The exchange between Grant and Maisie is one of just a handful restored to the back half of the film. The other notable extension is a lengthier version of a fraught conversation between main bad guy Lewis Dodgson (Campbell Scott) and his disillusioned right-hand man Ramsay Cole (Mamoudou Athie). These dialogue scenes were probably cut and shortened for the sake of pacing, and it’s telling that the last hour of Dominion feels slack with or without them. The movie is caught between the heedless momentum of the typical blockbuster (which Grant’s encouragement to Maisie unintentionally mimics: “Moving forward is better than staying still,” he advises) and the desire to give eight or nine major characters their due. Neither the human lines or the dinosaur action can be cut down enough to give this movie substantial breathing room. Even in the longer cut, the filmmakers are forced to rely on listless quips and filler lines, like Ian Malcolm (Goldblum) describing one bit of giant-locust mayhem as “bananas.”

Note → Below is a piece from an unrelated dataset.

How well do first-principles methods describe Pb2SnO4 (Pbam)?

Bulk modulus. Calculations give 51 GPa with r2SCAN+rVV10. Experiment gives 36 GPa (orthorhombic ambient phase, high-pressure powder X-ray diffraction).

Really, the film and its action aren’t bananas enough. This is the first Jurassic movie to get any kind of substantially longer cut. The network TV version of The Lost World restored some deleted scenes, but cut other material to fit into a network time slot. And even a version of Jurassic World Dominion that approaches the three-hour mark isn’t a work of glorious, visionary excess.
It’s more a post-release souvenir of a certain type of contemporary blockbuster filmmaking, where genuine affection for the material, self-consciousness about pleasing the hardcore fans, and ever-present concerns about the bottom line converge into something equally appealing and cumbersome. Jurassic Park is a sleekly engineered thrill ride, and its trilogy of rebooted sequels are an overpopulated theme park. The Dominion extended edition ultimately feels like a protracted exit through the gift shop.